Handy PWA filled with useful tools.
Other
0 stars 0 forks source link

Store cities in text, use less space #35

Closed fidian closed 3 months ago

fidian commented 3 months ago

Right now, cities are a big object in JSON. A sample city would look like this (37 bytes):

"New York City":[40.71427,-74.00597],

If we switched to a single line format, used spaces or tabs as field delimiters and newlines as record delimiters, it could look like this (29 bytes with newline):

87G7PX7V+PJ2QX New York City

Eliminating the field separator and the plus would reduce this to 26 bytes.

Using a custom coding scheme, allowing for 64 printable characters for the coordinates and the city name, it could get the same resolution like this:

  1. 012..789abc...xyzABC...XYZ-_ = values from 0 to 63
  2. Force longitude and latitude to both be positive numbers
  3. Convert range into [0,1) by dividing by the longitude or latitude by 360° (keeping it the same for both means the formula is simpler)
  4. Multiply by 64. Take Math.floor(result) to get the index into the string, then remove that from the result.
  5. Repeat the last step enough times until you get high enough accuracy.

For the city database, ranges go to 0.00001°. That equates to 5 digits (with plenty of accuracy left over) or 4 digits with the loss of accuracy of about 0.0000214°, or 8 feet at the worst case.
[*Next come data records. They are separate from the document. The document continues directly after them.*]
Relaxed structures: R-3m Al4C3(0001) on Fd-3m Ge(100)

5 cells of Al4C3(0001) on 3 of Ge(100), with [10-10] along [001]; the film is strained by +1.9% and −1.9% in the plane and +0.1% along its normal. The learned potential PET-MAD placed the film on the substrate, for up to three pairs of terminations. DFT then relaxed up to 6 Å on each side of the interface, with the rest of the substrate held and the rest of the film rigid, and the same atoms of each slab alone.

The interface (60 Al, 45 C, 48 Ge and 6 H atoms), relaxed in r2SCAN+rVV10:
159
Lattice="4.0008 4.0008 0 -8.0016 4.0008 0 0 0 60.48" pbc="T T F"
H -2.807 2.016 6.825
H -1.188 2.007 6.83
H 1.194 2.016 6.825
H -5.189 6.008 6.83
H -2.807 6.016 6.825
H -1.188 6.008 6.83
Ge -3.996 2.009 7.769
Ge 0.005 2.009 7.769
Ge -3.996 6.01 7.769
Ge 0.003 0.008 9.147
Ge -3.997 4.009 9.147
Ge 0.003 4.009 9.147
Ge -5.998 4.005 10.556
Ge -1.997 4.005 10.556
Ge 2.004 4.005 10.556
Ge -2 2.005 11.977
Ge 2.001 2.005 11.977
Ge -2 6.005 11.977
Ge -4.001 2 13.393
Ge 0 2 13.393
Ge -4.001 6.001 13.393
Ge 0 0 14.808
Ge -4.001 4.001 14.808
Ge 0 4.001 14.808
Ge -6.001 4.001 16.222
Ge -2 4.001 16.222
Ge 2 4.001 16.222
Ge -2 2 17.637
Ge 2 2 17.637
Ge -2 6.001 17.637
Ge -4.001 2 19.051
Ge 0 2 19.051
Ge -4.001 6.001 19.051
Ge 0 0 20.466
Ge -4.001 4.001 20.466
Ge 0 4.001 20.466
Ge -6.001 4.001 21.88
Ge -2 4.001 21.88
Ge 2 4.001 21.88
Ge -2 2 23.295
Ge 2 2 23.295
Ge -2 6.001 23.295
Ge -0.009 1.938 24.683
Ge -4.001 6.025 24.688
Ge 0.019 5.961 24.74
Ge 0.018 3.881 26.115
Ge -4.034 4.036 26.067
Ge -4.012 7.984 26.166
Ge -2.029 3.944 27.456
Ge 1.995 3.837 27.583
Ge -5.987 4.025 27.6
Ge -2.429 1.93 28.724
Ge -1.374 5.981 28.796
Ge -4.872 5.854 28.863
Al -0.966 2.587 30.798
Al 2.235 3.495 30.848
Al -6.574 4.224 30.756
Al -3.304 4.963 30.835
Al 0.066 5.79 30.903
C -1.911 6.357 30.948
C -5.187 5.581 31.049
C -0.358 0.748 31.181
C 0.404 3.916 31.193
C -2.752 3.229 31.331
Al -5.176 5.574 33.032
Al -1.918 6.329 32.997
Al -0.352 0.744 33.086
Al 0.412 3.909 33.096
Al -2.751 3.17 33.188
C -6.451 4.213 34.023
C -0.872 2.616 34.135
C 2.327 3.412 34.074
C -3.283 5.075 34.06
C -0.1 5.828 34.083
Al -2.182 1.285 35.074
Al 1.004 2.114 35.075
Al -4.64 3.718 35.062
Al -1.383 4.54 35.084
Al -3.782 6.882 35.058
C -2.208 1.298 36.983
C 0.993 2.099 36.983
C -4.609 3.699 36.983
C -1.408 4.499 36.983
C -3.808 6.899 36.983
Al -0.852 2.654 37.322
Al 2.349 3.454 37.322
Al -6.453 4.254 37.322
Al -3.253 5.054 37.322
Al -0.052 5.855 37.322
Al -2.214 1.291 39.141
Al 0.987 2.091 39.141
Al -4.614 3.691 39.141
Al -1.413 4.492 39.141
Al -3.814 6.892 39.141
C -0.858 2.646 39.479
C 2.343 3.446 39.479
C -6.459 4.247 39.479
C -3.259 5.047 39.479
C -0.058 5.847 39.479
Al -0.875 2.631 41.393
Al 2.325 3.431 41.393
Al -6.476 4.231 41.393
Al -3.276 5.032 41.393
Al -0.075 5.832 41.393
C -2.198 1.306 42.386
C 1.002 2.107 42.386
C -4.599 3.707 42.386
C -1.398 4.507 42.386
C -3.799 6.907 42.386
Al -0.321 0.781 43.379
Al -2.721 3.182 43.379
Al 0.479 3.982 43.379
Al -5.122 5.582 43.379
Al -1.921 6.383 43.379
C -0.341 0.765 45.293
C -2.742 3.165 45.293
C 0.459 3.966 45.293
C -5.142 5.566 45.293
C -1.941 6.366 45.293
Al -2.186 1.32 45.632
Al 1.015 2.12 45.632
Al -4.586 3.721 45.632
Al -1.386 4.521 45.632
Al -3.786 6.921 45.632
Al -0.347 0.757 47.45
Al -2.747 3.158 47.45
Al 0.454 3.958 47.45
Al -5.148 5.558 47.45
Al -1.947 6.359 47.45
C -2.192 1.313 47.789
C 1.009 2.113 47.789
C -4.592 3.713 47.789
C -1.391 4.513 47.789
C -3.792 6.914 47.789
Al -2.198 1.303 49.699
Al 1.002 2.103 49.699
Al -4.599 3.704 49.699
Al -1.398 4.504 49.699
Al -3.798 6.904 49.699
C -0.319 0.782 50.68
C -2.72 3.183 50.68
C 0.481 3.983 50.68
C -5.12 5.583 50.68
C -1.92 6.384 50.68
Al -0.837 2.662 51.688
Al 2.363 3.462 51.688
Al -6.438 4.262 51.688
Al -3.238 5.062 51.688
Al -0.037 5.862 51.688
C -0.853 2.651 53.63
C 2.347 3.452 53.63
C -6.455 4.252 53.63
C -3.254 5.052 53.63
C -0.053 5.852 53.63
Al -0.299 0.806 53.869
Al -2.699 3.206 53.869
Al 0.501 4.006 53.869
Al -5.1 5.607 53.869
Al -1.899 6.407 53.869

The strained slab of R-3m Al4C3(0001) alone (60 Al and 45 C atoms), relaxed in r2SCAN+rVV10:
105
Lattice="4.0008 4.0008 0 -8.0016 4.0008 0 0 0 36" pbc="T T F"
Al -0.857 2.435 6.53
Al 2.344 3.235 6.529
Al -6.458 4.035 6.529
Al -3.258 4.836 6.529
Al -0.057 5.636 6.529
C -0.303 0.589 6.753
C -2.703 2.989 6.753
C 0.497 3.79 6.753
C -5.104 5.389 6.753
C -1.904 6.189 6.753
Al -0.317 0.576 8.69
Al -2.717 2.976 8.69
Al 0.483 3.776 8.69
Al -5.118 5.377 8.69
Al -1.917 6.177 8.69
C -0.837 2.456 9.692
C 2.364 3.257 9.692
C -6.438 4.057 9.692
C -3.237 4.857 9.692
C -0.037 5.657 9.691
Al -2.157 1.136 10.684
Al 1.044 1.937 10.684
Al -4.558 3.537 10.684
Al -1.357 4.337 10.684
Al -3.757 6.737 10.684
C -2.167 1.128 12.596
C 1.033 1.928 12.596
C -4.568 3.528 12.596
C -1.367 4.328 12.596
C -3.768 6.729 12.596
Al -0.812 2.483 12.935
Al 2.389 3.284 12.935
Al -6.413 4.084 12.935
Al -3.212 4.884 12.935
Al -0.011 5.684 12.935
Al -2.173 1.12 14.754
Al 1.028 1.921 14.754
Al -4.573 3.521 14.754
Al -1.373 4.321 14.754
Al -3.773 6.721 14.754
C -0.817 2.476 15.092
C 2.383 3.276 15.092
C -6.419 4.076 15.092
C -3.218 4.876 15.092
C -0.017 5.676 15.092
Al -0.835 2.461 17.006
Al 2.366 3.261 17.006
Al -6.436 4.061 17.006
Al -3.235 4.861 17.006
Al -0.035 5.661 17.006
C -2.158 1.136 17.999
C 1.043 1.936 17.999
C -4.558 3.536 17.999
C -1.357 4.336 17.999
C -3.758 6.737 17.999
Al -0.28 0.611 18.992
Al -2.681 3.011 18.992
Al 0.52 3.811 18.992
Al -5.081 5.412 18.992
Al -1.881 6.212 18.992
C -0.301 0.594 20.905
C -2.701 2.995 20.905
C 0.5 3.795 20.905
C -5.101 5.395 20.905
C -1.901 6.196 20.905
Al -2.145 1.15 21.245
Al 1.056 1.95 21.245
Al -4.546 3.55 21.245
Al -1.345 4.35 21.245
Al -3.745 6.751 21.245
Al -0.306 0.587 23.063
Al -2.707 2.987 23.063
Al 0.494 3.788 23.063
Al -5.107 5.388 23.063
Al -1.906 6.188 23.063
C -2.151 1.142 23.401
C 1.05 1.942 23.401
C -4.551 3.542 23.401
C -1.351 4.343 23.401
C -3.751 6.743 23.401
Al -2.158 1.133 25.312
Al 1.043 1.933 25.312
Al -4.558 3.533 25.312
Al -1.357 4.333 25.312
Al -3.758 6.734 25.312
C -0.279 0.612 26.293
C -2.679 3.012 26.293
C 0.521 3.813 26.293
C -5.08 5.413 26.293
C -1.879 6.213 26.293
Al -0.797 2.491 27.301
Al 2.404 3.291 27.301
Al -6.398 4.091 27.301
Al -3.197 4.891 27.301
Al 0.003 5.692 27.301
C -0.813 2.481 29.243
C 2.388 3.281 29.243
C -6.414 4.081 29.243
C -3.213 4.881 29.243
C -0.013 5.681 29.243
Al -0.258 0.635 29.482
Al -2.659 3.035 29.482
Al 0.542 3.836 29.482
Al -5.059 5.436 29.482
Al -1.858 6.236 29.482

These lines would look like this (22 bytes with newline):

nffeOR-vNew York City

With this arrangement, math is simple and the encoding is fast. Using base96 would provide accuracy slightly beyond 0.00001° with the same number of digits. The code would have to fetch the text file and parse the result instead of receiving it as JSON, but that is fairly easy to overcome. With this in place, the file should be reduced to 178,711 bytes, meaning it is only 56% the original size and saving 139,401 bytes. Additional bytes could be saved by eliminating the duplicate entries for a single city when the city has accent characters, such as "Landstraße" and "Landstrasse" by combining them into "abcd1234Landstraße|Landstrasse" (the abcd1234 are fictitious placeholder values for the coordinates).

fidian commented 3 months ago

Closed with a6f234aab3c02c92e4b0f13c770b7dfc27be8c1a